Veteran movie director Steven Soderbergh says he’s happy that the culture of sexual abuse and harassment in Hollywood has been exposed but fears that some male power brokers may stop hiring women, in an attempt to avoid scandal.
“Well, the good news is, I think that shit’s over. That behavior is done. And it’s one of those things you see in society occasionally, where there’s something that needs to change and everybody knows it and yet it never changes until very suddenly it does,” said Soderbergh, whose 1989 debut drama sex, lies and videotape helped catapult the Harvey Weinstein-led indie studio Miramax to a perennial awards powerhouse.
The Oscar-winning director said he was aware of the disgraced movie mogul Weinstein’s “professional personality, which was volatile,” but “never participated in the sort of social part of the business” where whispers of rumored sex abuse would occur.

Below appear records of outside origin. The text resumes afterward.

| Crystal | Space group | Method | Result |
|---|---|---|---|
| trigonal USc2Ra3O9 | P-3m1 | r²SCAN | heat of formation -3.46 eV per atom |
| rhombohedral SnGa2CaO6 | R-3 | r²SCAN | in-plane (ab) hole effective mass 2.9 mₑ; hole mass parallel to the c-axis 22 mₑ |
| triclinic ZnCN3H6I3 | P1 | r2SCAN+rVV10 shifted to the HSE06 gap | zero-frequency electronic refractive index 1.87; electronic contribution to the dielectric constant 3.50; index of refraction at 589 nm 1.92; double refraction at long wavelengths 0.094; 589 nm birefringence 0.099; constringence 23 |
| hexagonal AlNi6Ta | P63/mmc | r²SCAN | imaginary part of the interband dielectric function at 0.5 eV 43; imaginary part of the interband dielectric function at 0.75 eV 37; imaginary part of the interband dielectric function at 1 eV 45; imaginary part of the interband dielectric function at 1.25 eV 42; imaginary part of the interband dielectric function at 1.5 eV 43; imaginary part of the interband dielectric function at 2 eV 35 |
| orthorhombic Al5Pd3La | Cmcm | r²SCAN | average net Bader charge per La atom 1.64 e; average net Bader charge per Pd atom -2.99 e; average net Bader charge per Al atom 1.47 e |
| monoclinic Pt4SrAs6 | C2/c | r²SCAN | average volume of strontium atoms by Bader partitioning 17.9 Å^3; average volume of platinum atoms by Bader partitioning 22.4 Å^3; average volume of arsenic atoms by Bader partitioning 18.4 Å^3 |
| rhombohedral Os3RuRb2O12 | R-3m | r²SCAN | heat of formation -1.32 eV per atom |
| trigonal CaRe3(OH)3S4·3H2O | P-3 | r2SCAN+rVV10 | DOS effective mass md* of the conduction band 22 mₑ; effective density of states at the conduction band edge at 300 K 2.6e+21 cm^-3; spacing of the two lowest CBs 0.28 eV; effective mass of a hole (m*h) 12 mₑ; DOS effective mass m*_DOS (holes) 12 mₑ; hole effective density of states (Nv) at 300 K 1e+21 cm^-3 |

As it were, however, Soderbergh’s next film, the all-female Ocean’s 8, features Matt Damon who faced backlashed and apologized for a series of anger-inducing sexual misconduct. A petition demanding Damon’s cameo in the upcoming heist reboot be removed from the film, has more than 28,000 signatures.
It’s this kind of environment that Soderbergh says may lead to men blacklisting female talent.

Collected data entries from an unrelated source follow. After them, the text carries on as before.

Calculated properties

- FeCoAgPb in F$\bar{4}$3m, under an applied pressure of 12 GPa: DFT (PBE) lattice constant a 6.238 Å, density 11.76 g/cm³, mean distance to the nearest neighbour 2.701 Å, shortest distance from Ag to its first shell of neighbours 2.701 Å, longest distance from Ag to its first shell of neighbours 2.701 Å, change in volume -9.307 %
- GaSBr, freestanding sheet, cell parameters taken from CrSBr: PW91 hole mass (harmonic mean over directions) 0.427 m_e
- SbGaAs$_2$ in P3m1: PBE+D3(BJ) energy of formation 0.06 eV/atom
- Ti$_3$MoS$_2$Se$_6$ in P3m1: DFT-LDA (remark: doubtful: it includes the strain energy of another functional's geometry) energy of formation -1.00 eV/atom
AlCuNi2 (space group No. 123) was studied in EAM (force field) (remark: doubtful: it relaxed to a cell whose proportions differ from the given one's by over 8%), where its bulk elastic modulus equals 65 GPa.
TiZr3Se8 (space group No. 215) was studied in DFT-LDA, where its atomic volume equals 22.6 Å^3/atom.
Within RPA@r2SCAN, A15 RhV3 is found to have a ΔH_f of -0.35 eV/atom.
Ni3Ir4V (space group No. 139) was studied in BLYP, where its calculated bandgap energy equals 0.00 eV.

“My fear is that, men being men, going forward, as opposed to changing their behavior, they’re just going to stop hiring women,” the 55-year-old director told the Daily Beast. “Like I said, knowing men as I do, I think for a lot of them, that’s going to be their initial reaction, as opposed to a reassessment of how they’ve behaved. It’ll just be: let’s not hire women, because, you know, they talk.”
“But over time, that’ll be a bad play,” Soderbergh warns. “Because diversity wins in all of these situations. If you become a company that, for instance, decides — tacitly or explicitly — to hire fewer women because you don’t want any problems, you’re going to get beat by other companies who do continue to hire women, because they’re going to have a better result.”

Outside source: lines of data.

DFT results

PET-MAD-S 1.6 (machine-learned potential) run on rhombohedral ordered Sr₀.₅Ca₁.₅Ag₃Ge [R3m] (remark: without LO-TO splitting) finished: highest-frequency Γ mode without LO–TO splitting = 188 cm⁻¹
r²SCAN run on cubic double perovskite strontium aluminum niobate, uniaxially strained by +1.6% along [110] (remark: without LO-TO splitting) finished: highest-frequency Γ mode without LO–TO splitting = 840 cm⁻¹
PET-MAD-S 1.6 (machine-learned potential) run on LaAuSn [P63mc] (remark: without LO-TO splitting) finished: highest-frequency Γ mode without LO–TO splitting = 147 cm⁻¹
MACE-MPA-0 (machine-learned potential) run on orthorhombic NiSbSc₂ [Amm2] (remark: without LO-TO splitting) finished: highest-frequency Γ mode without LO–TO splitting = 210 cm⁻¹
r²SCAN run on trigonal CdCl₆InTl [P312], constrained to the TlHgInCl₆ lattice (remark: without LO-TO splitting) finished: highest-frequency Γ mode without LO–TO splitting = 265 cm⁻¹
GGA-PBEsol run on trigonal GePb [P3m1], constrained to the SnGe lattice (remark: without LO-TO splitting) finished: highest-frequency Γ mode without LO–TO splitting = 262 cm⁻¹
PET-MAD-S 1.6 (machine-learned potential) run on Ga2AlP2As [P3m1] (remark: without LO-TO splitting) finished: highest-frequency Γ mode without LO–TO splitting = 432 cm⁻¹
r²SCAN run on tetragonal ordered CdS₀.₂₅Se₀.₅Te₀.₂₅ [P4̄m2] (remark: without LO-TO splitting) finished: highest-frequency Γ mode without LO–TO splitting = 249 cm⁻¹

“Again, it’s very early days. And I think the intensity of it is the result of many, many, many years of pent-up frustration coming out,” Soderbergh said. “That’s why it feels so all-encompassing. There’s just been this pressure that’s finally being released. If you step back and look at it from a sort of social-anthropology point of view, I find it fascinating.”
Soderbergh’s latest project, HBO’s Mosaic — a pioneering series, based on the murder of iconic children’s book author Olivia Lake, that allows viewers to choose how they experience each story — premiers Monday, January 22.